Jiggerville was our "Magic Kingdom", and all of our houses were at different levels because of the terrain. We weren't jammed into the canyons like Bisbee was, but we had some really steep roads, a gulch running through it, and a place we called "The Dump", which was above Jiggerville, and you could go up on the dump and get a birds eye view of our houses. I was 4 years old when Earl was born, my brother Ray was 8. Earl started walking and talking at a very early age, so us older kids had this really cute little kid to play with. As Earl got older, my brother Ray and his buddies teased Earl unmercifully. But there was something so special about Earl, he liked all the attention, and he never got angry or upset, except the time Ray strung a rope across Earl's favorite bike path. He went racing along and never noticed the rope. It caught him and flipped him off the bike. Earl cried, and so did Ray, because Mom spanked Ray's butt. 
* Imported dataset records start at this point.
Computed values

[HLE17] chalcopyrite silver aluminum sulfide, mercury on the aluminum site, 1 out of 8: calculated largest eigenvalue gap in the neighborhood of the Fermi level = 2.647 eV, calculated occupied-unoccupied gap = 0.000 eV [lab value: undoped AgAlS2 (I-42d): band gap 3.13 eV (single crystal, room-temperature gap)]
[DFT (r2SCAN)] Al4Sb3P in No. 215: a = 5.998 Å
[SevenNet-0 (machine-learned potential)] NaCaLaF6 in P3, Y substituting for La, 1 in 6: substitutional energy = 0.14 eV
[hybrid DFT (HSE06)] RhPtPd4 in C2/m, (001) surface, 8.4 Å film: work function = 5.28 eV
[DFT (PBEsol)] CrPd3Cu3(0001) surface in No. 176, 11.0 Å thick (remark: not the ground state): mean nearest-neighbour (NN) spacing = 2.546 Å, separation of the film's two opposite outermost atomic planes = 8.799 Å, shortest nearest-neighbor distance = 2.536 Å
[rVV10] Ta2Cr2O11 in No. 166, freestanding sheet, 1 ML: conduction-band effective mass = 0.81 m₀
[DFT (r2SCAN)] VSn in P6/mmm, (10-11) surface, 7.6 Å film: work function = 4.49 eV
[hybrid DFT (HSE06)] KF in Pm-3m, (110) surface, 6.7 Å film: E_vac − E_CBM = 0.59 eV
[hybrid DFT (HSE06)] MgLa2NbO6(11-20) surface in No. 148, 11.4 Å thick: ionization potential = 3.79 eV
[DFT (r2SCAN)] InGa2P3 in No. 146, neutral phosphorus-on-gallium antisite (site 1 of 2), 24 atoms/cell: calculated largest eigenvalue gap in the neighborhood of the Fermi level = 0.558 eV, calculated occupied-unoccupied gap = 0.234 eV
[DFT (r2SCAN)] Ti6GaC(11-20) surface in No. 148, 3.9 Å thick: E_surf = 2.10 J m⁻²
[DFT (PBEsol)] Ca2InBi5 in No. 139: electronic DOS in a window of about ±0.4 eV centered on the Fermi energy = 0.490 states/eV per atom
[DFT (r2SCAN)] Mg2Au3Bi in No. 123, arsenic on the bismuth site, 1 out of 4: a = 3.275 Å, c-axis lattice parameter = 10.80 Å, avg. dopant–NN distance (14 neighbors) = 3.273 Å, relative change in volume per atom = -2.333 %
[BEEF-vdW] tribarium silicate (Ba3SiO5) in No. 140, cesium on the barium site (8-fold site), 1 out of 12 (remark: doubtful: the moment doesn't fit the electron count, so bands are partly filled on this k-mesh): net spin magnetisation per cell = 0.738 μ_B, maximum local spin moment = 0.278 μ_B
[DFT (PBEsol)] MgAg4Al2(0001) surface in No. 166, 13.9 Å thick (remark: doubtful): work function = 4.02 eV
[hybrid DFT (HSE06)] SrLa2AlO in P2/m, N substituting for O, 1 in 6: electronic DOS in a window of about ±0.4 eV centered on the Fermi energy = 0.349 states/eV per atom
When YVCu2Te4 (P2/m) is calculated with optPBE-vdW, the total magnetic moment per atom is 0.27 μB per atom.
When Sr3MgCo2O6 (C2) is calculated with r2SCAN (remark: not the ground state), the average distance from Mg to its 4 nearest neighbors is 1.937 Å and the average distance from Co to its 4 nearest neighbors is 1.961 Å.
When Hf2TiSiC4 (P3m1) is calculated with PBEsol, the bulk modulus B is 166 GPa.
We ran HSE06 on Rh3Ga (Pm-3m) and found that its lowest zone-center optical phonon frequency (negative if imaginary) is 148.5 cm⁻¹.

Simulation summary

| crystal | space group | case | functional | remark | result |
|---|---|---|---|---|---|
| WVSi2 | Pmc21 | using the WTiSi2 cell parameters | PBE | - | average nearest-neighbor distance 2.514 Å; V-site bond length averaged over the 7 nearest neighbours 2.587 Å |
| NbSe2 | - | nanosheet, uniaxial strain of +2% parallel to the shortest primitive vector, no Poisson relaxation | PBE | - | average nearest-neighbor distance 2.615 Å; thickness t measured between outermost atomic centres 3.334 Å; minimum distance from Nb to its nearest neighbors 2.615 Å; maximum distance from Nb to its first-shell neighbors 2.628 Å |
| Cs2PbCdCl6 | P4/mmm | +1% biaxial strain in the (001) plane, other dimensions held | PBEsol | - | average nearest-neighbor distance 2.873 Å; minimum distance from Cl to its nearest neighbors 2.502 Å; maximum distance from Cl to its first-shell neighbors 2.764 Å |
| InAl2GaPAs3 | Pm | +1.5% biaxial (001) strain at constant perpendicular cell length | PBEsol | - | average nearest-neighbor distance 2.455 Å; minimum distance from P to its nearest neighbors 2.381 Å; maximum distance from P to its first-shell neighbors 2.564 Å |
| GeSi7 | Pmm2 | +1.5% shear strain between [100] and [010] | PBEsol | - | average nearest-neighbor distance 2.356 Å; minimum distance from Si to its nearest neighbors 2.348 Å; maximum distance from Si to its first-shell neighbors 2.395 Å |
| InGa4AlP6 | P3m1 | using the InGa4AlAs6 cell parameters | r²SCAN | - | average nearest-neighbor distance 2.471 Å; P-site bond length averaged over the 4 nearest neighbours 2.488 Å |
| CdZn3S3Se | Pm | +1.5% biaxial (001) strain at constant perpendicular cell length | PBEsol | - | average nearest-neighbor distance 2.378 Å; minimum distance from Zn to its nearest neighbors 2.320 Å; maximum distance from Zn to its first-shell neighbors 2.489 Å |
| MoS2 | - | nanosheet, -0.8% in-plane biaxial strain | PBEsol | - | average nearest-neighbor distance 2.386 Å; thickness t measured between outermost atomic centres 3.137 Å; minimum distance from Mo to its nearest neighbors 2.386 Å; maximum distance from Mo to its first-shell neighbors 2.386 Å |
| NdInOS | P4/nmm | using the NdNaOS cell parameters | PBEsol | - | average nearest-neighbor distance 2.600 Å; In-site bond length averaged over the 8 nearest neighbours 2.924 Å |
| Ba3ZrTi2O9 | Pmm2 | +1.12% shear strain between [010] and [100] | PBE | doubtful: the cell may not be fully relaxed | average nearest-neighbor distance 2.130 Å; minimum distance from Ti to its nearest neighbors 1.811 Å; maximum distance from Ti to its first-shell neighbors 2.061 Å |
| ordered GaSe0.5S0.5 | - | nanosheet, +1% in-plane biaxial strain | PBEsol | - | average nearest-neighbor distance 2.415 Å; thickness t measured between outermost atomic centres 4.694 Å; minimum distance from Ga to its nearest neighbors 2.380 Å; maximum distance from Ga to its first-shell neighbors 2.456 Å |
| GeSSe | - | nanosheet | PBEsol | - | average nearest-neighbor distance 2.456 Å; thickness t measured between outermost atomic centres 3.078 Å; lattice constant a 3.474 Å; b lattice parameter 6.030 Å; Ge-site bond length averaged over the 6 nearest neighbours 2.477 Å |
| Rb2TeO3 | C2/m | +2% biaxial (010) strain at constant perpendicular cell length | PBEsol | - | average nearest-neighbor distance 2.213 Å; minimum distance from O to its nearest neighbors 1.872 Å; maximum distance from O to its first-shell neighbors 1.875 Å |
| W3S4Se2 | - | nanosheet, +1.5% in-plane biaxial strain | PBEsol | - | average nearest-neighbor distance 2.434 Å; thickness t measured between outermost atomic centres 3.268 Å; minimum distance from S to its nearest neighbors 2.399 Å; maximum distance from S to its first-shell neighbors 2.418 Å |
| Mo6Cu7 | R-3m | +3% biaxial (0001) strain at constant perpendicular cell length | PBEsol | - | average nearest-neighbor distance 2.497 Å; minimum distance from Mo to its nearest neighbors 2.378 Å; maximum distance from Mo to its first-shell neighbors 3.084 Å |
| PdPt2Ni | Pmmm | using the CoPt2Ni cell parameters | PBE | - | average nearest-neighbor distance 2.622 Å; Pd-site bond length averaged over the 12 nearest neighbours 2.688 Å |
| In2Ga2NAs3 | Pm | +1% biaxial strain in the (100) plane, other dimensions held | PBEsol | - | average nearest-neighbor distance 2.307 Å; minimum distance from In to its nearest neighbors 2.186 Å; maximum distance from In to its first-shell neighbors 2.224 Å |
| SnI2 | - | nanosheet, using the PbI2 cell parameters | PBEsol | - | average nearest-neighbor distance 3.175 Å; thickness t measured between outermost atomic centres 3.593 Å; Sn-site bond length averaged over the 6 nearest neighbours 3.175 Å |
| CuAu-I ordered InGaAs2 | P-4m2 | +3% uniaxial strain along [110], other dimensions held | PBE | - | average nearest-neighbor distance 2.583 Å; minimum distance from In to its nearest neighbors 2.674 Å; maximum distance from In to its first-shell neighbors 2.674 Å |
| Co2Ni2Cu | R3m | +1.5% biaxial (0001) strain at constant perpendicular cell length | LDA | - | average nearest-neighbor distance 2.427 Å; minimum distance from Cu to its nearest neighbors 2.461 Å; maximum distance from Cu to its first-shell neighbors 2.497 Å |
| FeCo3 | Pmm2 | +1% biaxial (001) strain at constant perpendicular cell length | PBEsol | - | average nearest-neighbor distance 2.464 Å; minimum distance from Co to its nearest neighbors 2.457 Å; maximum distance from Co to its first-shell neighbors 2.512 Å |
| CaGe2 | R-3m | using the CaSi2 cell parameters | PBEsol | - | average nearest-neighbor distance 2.625 Å; Ge-site bond length averaged over the 3 nearest neighbours 2.475 Å |
| Ba2ZrMoO6 | Fm-3m | uniaxially strained by -3.6% along [111], zero transverse strain | PBEsol | - | average nearest-neighbor distance 2.157 Å; minimum distance from Zr to its nearest neighbors 2.078 Å; maximum distance from Zr to its first-shell neighbors 2.078 Å |
| Al6PAs3Sb2 | P3m1 | +1.6% biaxial (10-10) strain at constant perpendicular cell length | PBE | - | average nearest-neighbor distance 2.524 Å; minimum distance from Al to its nearest neighbors 2.423 Å; maximum distance from Al to its first-shell neighbors 2.730 Å |
| ordered W0.25Mo0.75N | P-6m2 | [11-20]–[1-100] shear strain: +1.2% | PBEsol | - | average nearest-neighbor distance 2.140 Å; minimum distance from Mo to its nearest neighbors 2.134 Å; maximum distance from Mo to its first-shell neighbors 2.228 Å |
| MoGa | P213 | using the MoSi cell parameters | r²SCAN | - | average nearest-neighbor distance 2.481 Å; Ga-site bond length averaged over the 13 nearest neighbours 2.787 Å |
| NbCrAlC | P-6m2 | +2.4% biaxial (11-20) strain at constant perpendicular cell length | r²SCAN | - | average nearest-neighbor distance 2.250 Å; minimum distance from Nb to its nearest neighbors 2.192 Å; maximum distance from Nb to its first-shell neighbors 2.208 Å |
| LaS | Fm-3m | on the lattice of LaSe | PBEsol | - | average nearest-neighbor distance 3.010 Å; S-site bond length averaged over the 6 nearest neighbours 3.010 Å |
| ordered PbSe0.5Te0.5 | R-3m | using the Hg2SeTe cell parameters | PBE | - | average nearest-neighbor distance 2.956 Å; Pb-site bond length averaged over the 6 nearest neighbours 2.990 Å |
| WSeTe | - | nanosheet | LDA | - | average nearest-neighbor distance 2.582 Å; thickness t measured between outermost atomic centres 3.481 Å; lattice constant a 3.365 Å; W-site bond length averaged over the 6 nearest neighbours 2.610 Å |
| W3MoO8 | - | sheet | PBEsol | - | average nearest-neighbor distance 2.032 Å; thickness t measured between outermost atomic centres 2.458 Å; lattice constant a 5.623 Å; O-site bond length averaged over the 3 nearest neighbours 2.036 Å |
| PtNiSi2 | Pm | [100]–[010] shear strain: +4.5% | PBEsol | - | average nearest-neighbor distance 2.348 Å; minimum distance from Ni to its nearest neighbors 2.296 Å; maximum distance from Ni to its first-shell neighbors 3.027 Å |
Within PBEsol, a Ca interstitial (Caᵢ) in rhombohedral CaSi₂ (calcium disilicide) (R3̄m) (remark: the same calculation in r2SCAN missed its lab check on diffusion in compounds) is found to have a migration barrier (in the basal plane) of 0.60 eV and an activation energy of diffusion, formation plus migration (in the basal plane, stoichiometric crystal at 300 °C) of 4.21 eV. The band of the N-H stretch of hydrogen-bonded NH bonded to two Si (2 modes per cell) on amorphous Si3N4 with 4.3 NH2 and 4.3 NH per nm² (1.2 nm² cell) was studied in rev-vdW-DF2 (remark: one small patch, and a learned potential made the glass), where its mean length of the stretching bonds equals 1.027 Å. Within r2SCAN+rVV10, the reaction Si-O + H2O → Si-OH + H-O of one molecule with one Si-O bond in CaMgSi₂O₆ in non-crystalline form (one site chosen for a low-lying TS, bond length 1.61 Å, attacked Si neighbors: 4 O, leaving O neighbors: 1 Si + 3 Ca, angles to the bond: 94°, 105°, 136°) (remark: barely checked against measurements; a learned potential made the glass; other bonds change too; probably about 0.2 eV too low, to judge by coupled cluster on molecules; the search is unsure in glasses with a metal; the highest of 2 saddles; the attacked bond doesn't fully break) is found to have a transition-state energy (relative to the free gas and the empty glass) of 0.16 eV. Within PBEsol on rescaled r2SCAN geometries, a free-standing 1.17 nm thick (11-20) film of TaN (P-6m2) (8 atomic layers, 300 K, current along [1-100]) (remark: not checked against measurements; functionals differ widely on its moments) is found to have a ballistic conductance per width (Fermi level shifted by -0.2 eV) of 4.29 G₀/nm, a ballistic conductance per width (Fermi level shifted by -0.1 eV) of 4.25 G₀/nm, a ballistic conductance per width (Fermi level shifted by +0.1 eV) of 4.23 G₀/nm and a ballistic conductance per width (Fermi level shifted by +0.2 eV) of 4.15 G₀/nm. Dichlorobis(cyclopentadienyl)hafnium adsorbed on a full inhibitor layer of bis(dimethylamino)dimethylsilane (bound by SiMe2(NMe2)2 + H* → SiC4H12N* + C2H7N; 1.7 per nm²), less one molecule per cell, on a-HfO₂ with a surface OH coverage of 6.7 per nm² (1.19 nm² supercell) was studied in ωB97M-V//r2SCAN+rVV10 (remark: not checked against measurements; one patch of a glass that a learned potential made), where its molecular adsorption energy (negative if bound) equals -1.46 eV. One CO molecule in carbon-bridged OSG (SiCOH) with bridging CH₂:O = 1:3 (model Si₃₂C₁₆O₄₈H₃₂) (most favorable site in one cell, center to nearest glass atom 2.8 Å before insertion, shortest contact after insertion 2.82 Å for O–H) was studied in r2SCAN+rVV10 (remark: not checked against measurements; the glass is a bond-switching model), where its solution energy (from the free gas, negative if bound) equals -0.27 eV and its zero-point correction to the solution energy equals 0.02 eV. Within HISS, interstitial H near the interface of SiO₂ on the polar faces of 4H-SiC (4.1 Å into the amorphous SiO2 from interface 2, the C face, (000-1), of 4H-SiC against SiO2, bonded to 1 O at charge +1, bonded to 1 Si at charge -1) (remark: one site in one model; shallow levels aren't counted) is found to have a stable charge with the Fermi level at the VBM of 4H-SiC of 1 e and a stable charge with the Fermi level at the CBM of 4H-SiC of -1 e. A Cr interstitial (Crᵢ) in c-boron nitride was studied in r2SCAN (remark: a lower state may be missing), where its unpaired electrons (charge +3) equals 3, its unpaired electrons (charge +2) equals 2, its unpaired electrons (charge +1) equals 1, its unpaired electrons (charge 0) equals 0.0, its local moment on the Cr atom (charge +3, in its PAW sphere) equals 2.09 μB and its local moment on the Cr atom (charge +2, in its PAW sphere) equals 1.42 μB. fragmentation of a free AuBr molecule into Au⁺ + Br⁻ by inelastic electron scattering was studied in CCSD(T)//ωB97X-D3(BJ) (remark: not checked against measurements), where its thermochemical threshold energy at 0 K equals 8.47 eV. Within DD-PBE0, H at an interstitial site in amorphous In-Zn oxide (In:Zn = 1:1 at. ratio) (realization no. 7 of the 162-atom cell) (remark: a learned potential made the glass; not checked against measurements) is found to have a transition level below conduction band (+1/-1, between each charge's most stable site, counting only the hydride at -1) of -0.85 eV and a transition level below conduction band (+1/-1, between each charge's most stable site) of -0.65 eV. A Si dangling bond (backed by three Si, a model of the Pb1 centre) near the interface of Si₄O₅N₂ on (001)-oriented Si (1.0 Å into the Si from interface 2, total charge 0, reaction: among the atoms of Si-F + H2O, a step that breaks Si-F and Si-O and forms Si-O and Si-F) was studied in HSE06 (remark: one path at one site in one model; not checked against measurements), where its energy of the initial state relative to the neutral passivated site alone and H2O in the gas equals -0.11 eV and its energy of the final state relative to the neutral passivated site alone and H2O in the gas equals 0.74 eV. the first transition state in the aqueous cleavage of the Sn-O bond of Sn(OH)3-OGa(OH)2(H2O) (a cluster model of an oxide of In, Ga, Zn or Sn, such as IGZO or ITO) by H3PO4 (3 further explicit waters, etchant at 1 mol/L, a path on which the metal first binds the new group; at this point: Sn-O forms) was studied in ωB97M-V/SMD//B3LYP-D4, where its Sn-O Wiberg bond order (bond to the leaving group) equals 0.40, its intrinsic atomic orbital charge on the central Sn equals 1.97 e, its intrinsic atomic orbital charge on the leaving O equals -0.84 e and its Sn-O Wiberg bond order (forming bond) equals 0.04.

Our childhood in the magic kingdom was filled with games of hide & seek, making rubber band guns with pieces of wood, a clothespin, and shooting each other with rubber bands. We made telephones with 2 tin cans and a string, pulling the string tight and then yelling into the can. Neighbors hundreds of yards away could hear us better than we could hear each other. Our older brother Ray made "crystal radios." that actually worked, but I have no idea how.  We built coasters so we could coast down the steep hills. We would put our ear on the railroad tracks to see if a train was coming, so we could flatten a penny by placing it on the track. We would go up on "the dump", build big bon-fires and throw potatoes in to bake. We explored old mine shafts. We walked around Sacramento Pit to go to the Lyric Theater in Bisbee. Earl was fascinated by the movies, and he loved comic books, Superman especially, and he pronounced muscles "Muskleeze." To this day, some of us in the family still say Muskleeze. He had goals even at that early age. He was going to go on an African Safari like Frank Buck, and I believe he would have done that, had his journey not been interrupted.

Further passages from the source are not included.